2017-07-12

Bayes Cannon, asteroseismology, binaries

Today, at MPIA Milky Way Group Meeting, I presented my thinking about Stephen Feeney (Flatiron), Ana Bonaca (Harvard), and my project on doing asteroseismology without the Fourier Transform. I am so excited about the (remote, perhaps) possibility that Gaia might be able to measure delta-nu and nu-max for many stars! Possible #GaiaSprint project?

Before me, Kareem El-Badry (Berkeley) talked about how wrong your inferences about stars can be when you model the spectrum without considering binarity. This maps on to a lot of things I discuss with Tim Morton (Princeton) in the area of exoplanet science. Also Yuan-Sen Ting (ANU) spoke about using t-SNE to look for clustering of stars in chemical space.

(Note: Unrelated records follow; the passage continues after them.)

Relaxed surfaces of WAlO4 (Cmmm)

Miller indices refer to the conventional cell with roughly a = 6.3 Å, b = 6.6 Å, c = 5.7 Å. A slab's termination, or an adsorbate's site, needn't be the most stable one. Unless it was free, the lattice is the bulk crystal's, which may come from another functional.

A (101) slab (10 Al, 40 O and 10 W atoms), relaxed in r2SCAN+U:
60
Lattice="6.6308 0 0 0 8.5101 0 0 0 27.8761" pbc="T T F"
O 0.843 7.139 6.803
W 0.912 6.963 8.478
O 6.506 1.87 8.802
O 2.865 6.084 8.892
O 5.598 7.671 8.933
O 1.841 3.54 9.142
O 4.646 3.821 9.088
O 1.936 8.472 9.104
Al 6.487 3.588 9.29
O 0.171 5.37 9.285
Al 4.147 7.043 9.714
W 0.24 0.479 9.89
W 3.16 4.331 10.001
O 4.618 5.741 10.927
O 3.499 8.019 11.041
O 6.576 3.677 11.093
O 1.416 1.333 11.223
O 5.406 1.276 11.204
Al 0.11 5.528 11.189
O 2.064 5.428 11.273
O 0.177 7.389 11.269
Al 3.468 1.234 11.428
O 3.402 3.076 11.395
W 0.047 2.255 12.415
W 3.346 6.618 12.508
O 6.627 5.511 13.06
Al 0.057 7.472 13.102
O 3.364 1.294 13.189
O 1.531 3.185 13.317
Al 3.368 3.124 13.426
O 5.205 3.114 13.378
O 4.945 7.422 13.42
O 3.451 4.99 13.539
O 1.79 7.369 13.474
O 0.082 0.778 13.618
W 0.054 4.067 14.294
W 3.377 8.238 14.364
O 3.358 3.228 15.293
Al 3.398 5.038 15.307
Al 0.066 0.786 15.503
O 1.397 5.025 15.486
O 5.359 5.006 15.524
O 2.086 0.772 15.586
O 4.678 0.778 15.571
O 0.078 2.637 15.619
O 0.06 7.502 15.739
O 3.388 6.754 15.812
W 0.069 5.88 16.713
W 3.381 1.932 16.798
Al 0.069 2.828 17.436
O 1.946 2.728 17.549
O 4.82 2.739 17.529
Al 3.387 7.363 17.454
O 0.064 0.974 17.627
O 0.079 4.537 17.947
O 1.672 6.878 17.868
O 5.1 6.87 17.872
O 3.395 0.486 17.975
W 0.069 7.816 18.419
O 0.071 7.74 20.114

A (010) slab (8 Al, 32 O and 8 W atoms), relaxed in r2SCAN+U:
48
Lattice="5.6984 0 0 0 6.3206 0 0 0 27.6415" pbc="T T F"
O 0 0 7.259
O 2.849 0 7.538
W 1.31 0 8.709
W 4.388 0 8.709
O 1.414 1.967 8.753
O 4.284 1.967 8.753
O 1.414 4.354 8.753
O 4.284 4.354 8.753
Al 0 3.16 8.956
Al 2.849 3.16 9.09
O 2.849 0 10.099
O 0 0 10.221
O 0 3.16 10.749
O 2.849 3.16 10.909
Al 2.849 0 11.997
Al 0 0 12.061
O 1.422 1.255 12.13
O 4.277 1.255 12.13
O 1.422 5.066 12.13
O 4.277 5.066 12.13
W 1.316 3.16 12.235
W 4.382 3.16 12.235
O 2.849 3.16 13.521
O 0 3.16 13.709
O 0 0 13.933
O 2.849 0 14.121
W 1.316 0 15.406
W 4.382 0 15.406
O 1.422 1.905 15.512
O 4.277 1.905 15.512
O 1.422 4.415 15.512
O 4.277 4.415 15.512
Al 0 3.16 15.58
Al 2.849 3.16 15.644
O 2.849 0 16.733
O 0 0 16.892
O 0 3.16 17.42
O 2.849 3.16 17.543
Al 2.849 0 18.551
Al 0 0 18.686
O 1.414 1.193 18.888
O 4.284 1.193 18.888
W 1.31 3.16 18.932
W 4.388 3.16 18.932
O 1.414 5.127 18.888
O 4.284 5.127 18.888
O 2.849 3.16 20.104
O 0 3.16 20.382

Sn -7.99 -4.601 -0.018
Sn -7.991 -0.013 -0.017

Sn in place of one O atom (Ge16O95Sn33, charge +2), loosely relaxed in r2SCAN+rVV10:
144
Lattice="0 -9.1586 0 -12.8816 0 0.0089 -2.6857 0 -13.336" pbc="T T T"
Sn -7.574 -9.134 -13.304
Sn -7.579 -4.574 -13.283
O -3.525 -8.097 -13.019
O -12.212 -5.857 -12.972
O -3.523 -3.52 -13.01
O -12.205 -1.289 -12.968
O -13.614 -7.84 -12.476
Ge -4.899 -6.874 -12.529
O -9.148 -5.72 -12.538
O -13.624 -3.272 -12.481
Ge -4.907 -2.29 -12.538
O -9.144 -1.136 -12.538
O -6.281 -5.635 -12.087
O -6.286 -1.045 -12.098
Sn -15.072 -9.149 -11.892
Sn -15.079 -4.584 -11.869
O -10.674 -7.895 -11.808
O -10.678 -3.352 -11.791
O -7.89 -8.049 -11.553
O -7.888 -3.485 -11.531
O -3.676 -5.925 -11.414
O -3.687 -1.316 -11.447
Sn -12.368 -6.859 -11.186
Sn -12.363 -2.322 -11.187
Ge -9.255 -6.876 -11.07
Ge -9.256 -2.305 -11.074
O -5.164 -7.813 -10.892
O -5.169 -3.233 -10.912
O -13.868 -5.634 -10.604
O -13.877 -1.099 -10.645
O -10.77 -1.256 -10.469
Sn -6.612 -9.152 -10.368
O -10.773 -5.828 -10.44
Sn -6.589 -4.596 -10.356
O -2.326 -8.21 -10.076
O -2.367 -3.598 -10.076
O -8.102 -5.9 -9.91
O -8.115 -1.31 -9.918
O -12.471 -8.196 -9.699
Sn -3.872 -2.258 -9.66
Sn -3.851 -6.881 -9.597
O -12.534 -3.587 -9.627
O -9.489 -7.882 -9.423
O -9.507 -3.29 -9.407
O -5.37 -1.012 -9.057
Ge -13.918 -0.08 -9.106
O -5.315 -5.543 -9.018
Ge -14.026 -4.623 -9.015
Sn -10.923 -4.59 -8.866
Sn -10.883 -0.033 -8.878
O -6.838 -3.631 -8.553
O -6.845 -8.225 -8.539
O -2.546 -5.735 -8.431
O -2.548 -1.125 -8.386
O -12.621 -5.679 -8.268
O -12.561 -1.14 -8.314
Sn -8.32 -6.877 -8.112
Sn -8.298 -2.284 -8.125
O -4.236 -8.076 -7.954
O -4.248 -3.36 -7.944
O -13.953 -8.118 -7.623
O -9.751 -5.565 -7.513
O -14.149 -3.488 -7.548
O -9.716 -0.976 -7.502
Ge -5.69 -0.029 -7.459
Ge -5.71 -4.55 -7.423
O -11.118 -8.168 -7.065
O -11.164 -3.613 -7.036
O -7.012 -5.83 -6.945
O -6.955 -1.273 -6.922
Sn -2.698 -8.793 -6.664
Sn -2.886 -2.577 -6.744
Sn -12.637 -2.324 -6.675
Sn -12.568 -6.857 -6.645
O -8.595 -7.942 -6.361
Sn -2.846 -6.22 -6.446
O -8.631 -3.356 -6.396
O -4.613 -5.467 -6.256
O -4.261 -0.999 -6.279
O -1.448 -1.294 -6.014
Ge -10.005 -9.148 -5.888
Ge -9.988 -4.582 -5.886
O -5.788 -8.246 -5.78
O -13.991 -5.481 -5.82
O -5.872 -3.524 -5.783
O -11.33 -5.815 -5.4
O -11.416 -1.209 -5.444
Sn -7.297 -6.889 -5.207
Sn -7.391 -2.327 -5.178
O -2.935 -3.648 -5.093
O -12.996 -7.885 -4.888
O -8.758 -5.521 -4.78
O -13.02 -3.276 -4.824
O -8.816 -0.957 -4.772
Sn -4.719 -4.545 -4.397
Ge -1.502 -9.084 -4.261
O -10.271 -8.215 -4.253
Ge -1.407 -4.5 -4.286
O -10.259 -3.617 -4.262
Sn -4.753 -0.112 -4.329
O -6.104 -5.874 -3.91
O -3.02 -5.731 -3.882
O -6.178 -1.328 -3.887
Sn -11.69 -6.864 -3.666
Sn -11.674 -2.251 -3.683
O -3.085 -1.075 -3.707
O -7.439 -7.877 -3.416
O -7.479 -3.302 -3.378
O -13.176 -5.521 -3.19
O -13.216 -0.935 -3.225
Sn -8.975 -9.155 -2.956
Sn -8.991 -4.598 -2.96
O -4.744 -7.874 -2.931
O -4.804 -3.321 -2.857
O -1.738 -8.103 -2.672
O -1.789 -3.609 -2.684
O -10.408 -5.929 -2.384
O -10.406 -1.331 -2.385
Ge -6.321 -6.853 -2.257
Ge -6.354 -2.299 -2.217
Sn -3.174 -6.812 -2.136
Sn -3.205 -2.287 -2.106
O -11.905 -7.815 -1.859
O -11.916 -3.208 -1.871
O -7.684 -5.696 -1.777
O -7.701 -1.113 -1.763
O -4.876 -5.793 -1.574
O -4.91 -1.224 -1.562
Sn -0.502 -9.147 -1.408
Sn -0.487 -4.56 -1.4
O -9.283 -8.104 -1.225
O -9.295 -3.535 -1.229
O -6.405 -8.03 -0.826
Ge -10.679 -6.871 -0.758
O -1.948 -5.877 -0.82
O -6.421 -3.459 -0.78
Ge -10.676 -2.29 -0.76
O -1.946 -1.325 -0.831
O -3.375 -7.854 -0.354
O -12.059 -5.631 -0.267
O -3.385 -3.29 -0.33
O -12.059 -1.048 -0.277
Sn -8.002 -4.607 -0.025
Sn -7.998 -0.018 -0.014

I spent the early morning writing up a safe-for-methodologists (think: statisticians, mathematicians, and computer scientists) description of The Cannon's likelihood function, when the stellar labels themselves are poorly known (really the project of Christina Eilers here at MPIA). I did this because Jonathan Weare (Chicago) has proposed that he can probably sample the full posterior. I hope that is true! It would be a probabilistic tour de force.

1 comment:

  1. Hi David,

    Dan F.-M. and I have been working on using celerite to do asteroseismology in the time domain, which I mentioned in my presentation at TASC yesterday. So far, it looks like getting numax for an ensemble of similar stars is fairly simple (still working on finding deltanu, though). Curious to hear your thoughts on the subject!